Proliferating Advertising Options? Hmmm…whatever could that mean?

Coca Cola is doing something similar at this years’ upfront…they are sending people to watch, but not committing to spend any of their $180 million tv ad budget. I don’t know about you, but I am very curious about where they plan to spend their money. Ad Age did not disappoint:

According to people who have spoken with J&J executives, the company plans to shift more of its marketing spending to nontraditional media — 20% or more of the budget, according to one of the executives. The J&J spokesman declined to comment on that, but said: “As the media landscape changes and consumers adopt new media technologies, we do recognize the need to adopt new media communications strategies to connect with our customers.
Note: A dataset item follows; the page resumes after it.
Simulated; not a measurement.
{"fragment": "AlH2", "formula": "AlH2", "face": "Mo(110)", "about": "Part of a network of reactions for the thermal atomic layer deposition of Mo on itself. The slab was cut from the crystal at rev-vdW-DF2's lattice (a = 3.149 Å), and is 6.7 Å thick, with its lowest 50% of atoms held. In rev-vdW-DF2's tests of this slab with Cl, CO and an adatom, a finer k-mesh than the energies' moved an energy of adsorption by up to 0.03 eV (1.5%), a wider cell (where the site was the same) by 0.02 eV (0.8%), and more held layers by 0.02 eV (0.9%), where the percentages are of those energies' mean size. ", "method": "Plane-wave PAW DFT. rev-vdW-DF2 made the structures and vibrations, from starts that learned potentials proposed, and r²SCAN+rVV10, optB88-vdW and RPBE are single points on those structures. optB88-vdW is close kin to rev-vdW-DF2, so their agreement shows little, and RPBE has no dispersion, so it binds large fragments too weakly. A star marks what is adsorbed. Each fragment is alone in its cell on a clean face, where a film that grows is crowded and rough. Energies are electronic, with no zero-point energy unless they say so. The slab is Mo64, with its lowest 32 atoms held, in a cell of 1.12 nm² by 22.5 Å, with a dipole correction. Its k-mesh is 2×2 shifted for structures and 3×3 for energies, which are extrapolated from a Gaussian smearing of 0.2 eV. Each energy had a search for lower electronic states. rev-vdW-DF2's also tested for a magnet, and the other methods have spin only where it found one. Free molecules and solids were relaxed in rev-vdW-DF2 too, in cells and meshes of their own, and each method has one cutoff for them and the slab. Atoms count as bonded within 1.22 times the sum of their covalent radii plus 0.1 Å, and hollows of different stacking aren't told apart.", "search": "The learned potential PET-MAD relaxed 32 starts, which were made by docking it at random sites. It then tried 16 changes to the lowest. Another learned potential relaxed 96 more starts. DFT relaxed 5 of the proposed structures.", "known_errors": ["Against 9 binding energies of H, O and small molecules on Ru, Rh and Ir, derived from measurements, the mean absolute error was 0.33 eV (29% of the mean size) in rev-vdW-DF2, 0.49 (43%) in r²SCAN+rVV10, 0.33 (29%) in optB88-vdW and 0.29 (25%) in RPBE. In rev-vdW-DF2, all of them were too strong. RPBE's error is mostly that of NH₃ and two alkanes, which it binds too weakly or not at all. In rev-vdW-DF2, 7 differences between them of over 0.2 eV (0.61 on average) were 25% off, and 100% had the right sign. So rev-vdW-DF2 missed our pass mark (0.2 eV and 25%, with differences under 50% off and 85% right in sign). Trends between faces are barely tested. No measured case had a halogen, a precursor or a large ligand, or was on Mo or a compound.", "In all 26 whole reactions that were checked against tabulated enthalpies (of metal halides, carbonyls and RuO₄), all four methods put the way from the gaseous precursor to the film too far uphill, by a mean 1.6 to 1.9 eV a molecule (47% to 57% of the mean size). Their spread doesn't show this error, and how it's shared among the steps is unknown.", "A random 75 early fragments were searched again, about three times as hard and from another seed. In rev-vdW-DF2 that found a state over 0.1 eV lower (3% of a mean formation energy) in 6 of them, by at most 0.8 eV. The larger ones among them had had about 50 to 65 starts on PET-MAD, where later ones have 112."], "first_starts_that_became_something_else_on_PET-MAD": {"Al* + 2 H*": 17}, "formation_energy_eV": {"reaction": "Al(solid) + H2(g) → AlH2*", "rev-vdW-DF2": -1.35, "r²SCAN+rVV10": -1.45, "optB88-vdW": -1.42, "RPBE": -1.07, "range": "0.38 eV, 29% of their mean size (0.10 eV without RPBE)", "signs": "agree"}, "in_rev-vdW-DF2": {"bonded": "Al to 4 Mo; H to 1 Mo", "bonds_to_the_slab_Å": {"Al1–Mo(s)": [2.6, 2.68, 3.05, 3.07], "H3–Mo(s)": [1.83]}, "own_bonds_Å": {"Al1–H2": 1.59, "Al1–H3": 1.8}, "bader_charge_e": 0.06, "bader_charges_e": {"Al1": 1.35, "H2": -0.69, "H3": -0.61}, "work_function_eV": {"clean": 4.84, "with_it": 5.0}, "d_band_centre_of_the_bonded_atoms_when_clean_eV": -0.21, "largest_move_of_a_slab_atom_Å": 0.07, "wavenumbers_cm-1": "57 172 208 286 378 457 1068 1488 1866", "poses_and_their_eV_above_it_on_the_structures_mesh": [["Al to 4 Mo; H to 1 Mo", 0.0], ["Al to 3 Mo; H to 1 Mo", 0.17], ["Al to 4 Mo; H to 1 Mo (×2)", 0.18]], "structure_Å": "Al1 0.00 0.00 2.12; H2 0.12 0.16 3.70; H3 -0.97 -1.49 1.87; Mo(s) -0.90 -1.29 0.05; Mo(s) -1.78 1.33 0.03; Mo(s) 1.87 -1.24 0.03; Mo(s) 0.95 1.33 0.01"}, "doubts": ["Some of these results are doubtful; see the notes after them."], "notes_on_the_results": {"doubts": ["In DFT 2 of its 5 starts didn't stay whole, and the lowest of those became Al* + 2 H*, so this minimum may be a high and short-lived one, whose energy is no guide to how strongly the face binds it."]}, "run_times": ["a search for a fragment's poses with the learned potential PET-MAD (67 atoms): 133 s on 16 vCPUs (Intel Xeon).", "relaxations with a learned potential, and not DFT (67 atoms): 12 s on one shared H100.", "rev-vdW-DF2 relaxation of a slab, 6 runs (64 to 67 atoms): 29 to 203 s each on 16 vCPUs (AMD EPYC, Intel Xeon).", "rev-vdW-DF2 single point on a slab, with a search for lower electronic states, 3 runs (64 to 67 atoms): 19 to 286 s each on 16 vCPUs (AMD EPYC).", "r²SCAN+rVV10 single point on a slab, with a search for lower electronic states, 2 runs (64 to 67 atoms): 123 to 239 s each on 16 vCPUs (AMD EPYC, Intel Xeon).", "optB88-vdW single point on a slab, with a search for lower electronic states, 2 runs (64 to 67 atoms): 37 to 126 s each on 16 vCPUs (AMD EPYC, Intel Xeon).", "RPBE single point on a slab, with a search for lower electronic states, 2 runs (64 to 67 atoms): 32 to 81 s each on 16 vCPUs (AMD EPYC, Intel Xeon).", "rev-vdW-DF2 force constants of an adsorbate by finite differences in the DFT code (67 atoms): 307 s on 16 vCPUs (Intel Xeon)."]}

With that in mind we’re working with our partners in broadcasting and advertising to help develop these new approaches. And it’s really important that all of our communications both online and offline are seamless. And we’re working with our partners to synchronize our messaging across media.”

So that means that J&J is going to spend $100 million on what sounds like Internet- and online-based media this year.

It looks like J&J and Coke actually get it. Here’s some more interesting news from Kagan Research, as reported by our friends at Clickz:

The Internet remains the strongest-gaining sector in advertising, averaging 57 percent growth per year over the past 10 years. In 2005, the channel increased by 24 percent. New channels experiencing the most growth last year include satellite radio (235 percent) and interactive TV (116 percent).

Revenues from more traditional channels experienced lower rates of increase. In 2005, total ad revenue, including traditional and interactive channels, grew by 3.9 percent to reach $240 billion. Ad revenues are expected to reach $400 billion by 2015, Kagan finds.

Looks like we’re all in the right business.